Minimum supported Rust version: **1.81**

## Limitations

- **No XML 1.1** — xmloxide implements XML 1.0 (Fifth Edition) only. XML 1.1 is rarely used and not planned.
- **No XSLT** — XSLT is a separate specification (libxslt) and is out of scope.
- **No Schematron** — Schematron validation is not implemented.
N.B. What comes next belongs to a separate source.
ML estimates for materials that may not exist (not first-principles results):

Compound, Symmetry, Functional, m_h [m_0]
Au2MgS2, "P41212, no. 92", ML-r2SCAN+rVV10, 0.9
Br4I3STa3, "I4cm, no. 108", ML-r²SCAN, 8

DTD, RelaxNG, and XSD are supported.
- **HTML 4.01 only** — the HTML parser targets HTML 4.01, not the HTML5 parsing algorithm.
- **Push parser buffers internally** — the push/incremental parser API (`PushParser`) currently buffers all pushed data and performs the full parse on `finish()`, rather than truly streaming like libxml2's `xmlParseChunk`. SAX streaming (`parse_sax`) is available as an alternative for memory-constrained large-document processing.
- **XPath `namespace::` axis** — the `namespace::` axis returns the element node when in-scope namespaces match (rather than materializing separate namespace nodes), following the same pattern as the attribute axis.

## Contributing

See [CONTRIBUTING.md](CONTRIBUTING.md) for development setup and guidelines.

## Changelog

See [CHANGELOG.md](CHANGELOG.md) for version history.

## License

MIT